Not surprisingly, a great swath of Texas history is interwoven with the rising and falling fortunes of cattlemen, and the author puts together a detailed picture of the industry as it emerged there in the mid-19th century, foundered during the Civil War, and then flourished as the railheads worked west into Kansas. But the cattle drives from Texas to cow-towns like Abilene were only some of the many that the century witnessed, as herds were driven in various directions, sometimes by west-bound settlers on the Oregon Trail, or often to meet the sudden demand for beef wherever there were gold strikes. The author provides accounts of many of these, illustrated with maps.
There are many black and white period photographs in the book, which challenge the back-lot Hollywood imagery that readers are likely to have of the West. There are also informative illustrations, like that of the early western bridle called a jáquima by the Spanish-speaking vaqueros, later anglicized to "hackamore" by their American counterparts. The reader learns of many words flowing from Spanish into English, including "ranch," from the Spanish "rancho." The meanings of Spanish words like "hacienda" (a place where work is done) are also clarified. There are also illustrations of how to throw ropes in different ways to catch cattle and horses, how to dally a rope around a saddle horn, and the design of various kinds of barbed wire.
One chapter, "Bunkhouse Culture," is devoted to describing the fraternity of young men, mostly from the South, who came to be the Texas "cow-boys" that eventually emerged as the mythic figures on horseback that excited popular imagination. The author describes the unspoken "code" that bound them together and notes their quick passing from history as long-range drovers when barbed wire brought an end to the open range starting in the 1870s. About the same time, ranching as a corporate enterprise transformed the old conditions of loyalty between cowman and cowboy that characterized the earlier years. And so 400 years of history drew to a close.
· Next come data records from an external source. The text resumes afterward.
r²SCAN predicts that LaPS [Pnma] (at 600 K) has a median mean free path (MFP) of heat-conducting phonons of 13 nm, a thermal-conductivity-weighted median phonon group velocity of 2.7 km/s and a median relaxation time τ of the heat carriers of 5.0 ps.
r²SCAN predicts that NASICON-type CsHf$_{2}$(PO$_{4}$)$_{3}$ (at 600 K) has a median mean free path (MFP) of heat-conducting phonons of 5.4 nm, a thermal-conductivity-weighted median phonon group velocity of 2.6 km/s and a median relaxation time τ of the heat carriers of 2.6 ps.
r2SCAN+rVV10 predicts that Ga$_{2}$Te$_{3}$ (gallium sesquitelluride) [No. 9] (at 300 K) has a median mean free path (MFP) of heat-conducting phonons of 67 nm, a thermal-conductivity-weighted median phonon group velocity of 1.7 km/s and a median relaxation time τ of the heat carriers of 37 ps.
r²SCAN predicts that AlSbO$_{4}$ (aluminium antimonate) [No. 109] (at 600 K) has a median mean free path (MFP) of heat-conducting phonons of 31 nm, a thermal-conductivity-weighted median phonon group velocity of 4.0 km/s and a median relaxation time τ of the heat carriers of 6.5 ps.
r²SCAN predicts that Sr$_{3}$BCNCl$_{2}$ [No. 62] (at 300 K) has a median mean free path (MFP) of heat-conducting phonons of 7.4 nm, a thermal-conductivity-weighted median phonon group velocity of 2.0 km/s and a median relaxation time τ of the heat carriers of 3.9 ps.
r²SCAN predicts that half-Heusler ZrCoBi (at 600 K) has a median mean free path (MFP) of heat-conducting phonons of 28 nm, a thermal-conductivity-weighted median phonon group velocity of 2.4 km/s and a median relaxation time τ of the heat carriers of 11 ps.
r2SCAN+rVV10 predicts that PtSe$_{4}$ [No. 14] (at 600 K) has a median mean free path (MFP) of heat-conducting phonons of 29 nm, a thermal-conductivity-weighted median phonon group velocity of 2.0 km/s and a median relaxation time τ of the heat carriers of 12 ps.
r²SCAN gives YAG (Y3Al5O12) [Ia-3d] (at 600 K) a median mean free path (MFP) of heat-conducting phonons of 71 nm, a thermal-conductivity-weighted median phonon group velocity of 4.7 km/s and a median relaxation time τ of the heat carriers of 11 ps.
r²SCAN gives MgZnPtO4 [Imma] (at 300 K) a median mean free path (MFP) of heat-conducting phonons of 200 nm, a thermal-conductivity-weighted median phonon group velocity of 3.1 km/s and a median relaxation time τ of the heat carriers of 54 ps.
r²SCAN gives CrVO4-type InPO4 [Cmcm] (at 300 K) a median mean free path (MFP) of heat-conducting phonons of 53 nm, a thermal-conductivity-weighted median phonon group velocity of 3.2 km/s and a median relaxation time τ of the heat carriers of 16 ps.
r2SCAN+rVV10 gives ordered In$_{0.875}$Ga$_{0.125}$P [No. 216] (at 600 K) a median mean free path (MFP) of heat-conducting phonons of 180 nm, a thermal-conductivity-weighted median phonon group velocity of 2.3 km/s and a median relaxation time τ of the heat carriers of 70 ps.
r²SCAN gives BaSr$_{2}$Si$_{3}$O$_{9}$ [No. 2] (at 600 K) a median mean free path (MFP) of heat-conducting phonons of 4.3 nm, a thermal-conductivity-weighted median phonon group velocity of 2.4 km/s and a median relaxation time τ of the heat carriers of 1.8 ps.
r²SCAN predicts that LiUO$_{2}$(BO$_{3}$) [No. 14] (at 300 K) has a median mean free path (MFP) of heat-conducting phonons of 34 nm, a thermal-conductivity-weighted median phonon group velocity of 2.2 km/s and a median relaxation time τ of the heat carriers of 11 ps.
r2SCAN+rVV10 predicts that CuIn$_{5}$Se$_{4}$S$_{4}$ [No. 111] (at 600 K) has a median mean free path (MFP) of heat-conducting phonons of 26 nm, a thermal-conductivity-weighted median phonon group velocity of 1.8 km/s and a median relaxation time τ of the heat carriers of 15 ps.
r²SCAN gives Y6RuO12 [R-3] (at 600 K) a median mean free path (MFP) of heat-conducting phonons of 13 nm, a thermal-conductivity-weighted median phonon group velocity of 3.4 km/s and a median relaxation time τ of the heat carriers of 3.3 ps.
r2SCAN+rVV10 predicts that KAlTe$_{2}$ [No. 140] (at 600 K) has a median mean free path (MFP) of heat-conducting phonons of 6.4 nm, a thermal-conductivity-weighted median phonon group velocity of 1.8 km/s and a median relaxation time τ of the heat carriers of 4.0 ps.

At 300+ pages, plus another 50 of notes and an index, the book is not a quick page-turner. It reads instead like a very informative and often entertaining textbook on its subject, drawing heavily on contemporary accounts from diaries, journals, and newspapers. Doing so, it brings the past to life with people, personalities, and arresting incidents. I'm happy to recommend this book to anyone with an interest in the American West, the origins and development of the cattle industry, and the interplay between cattle, politics, economics, and social history.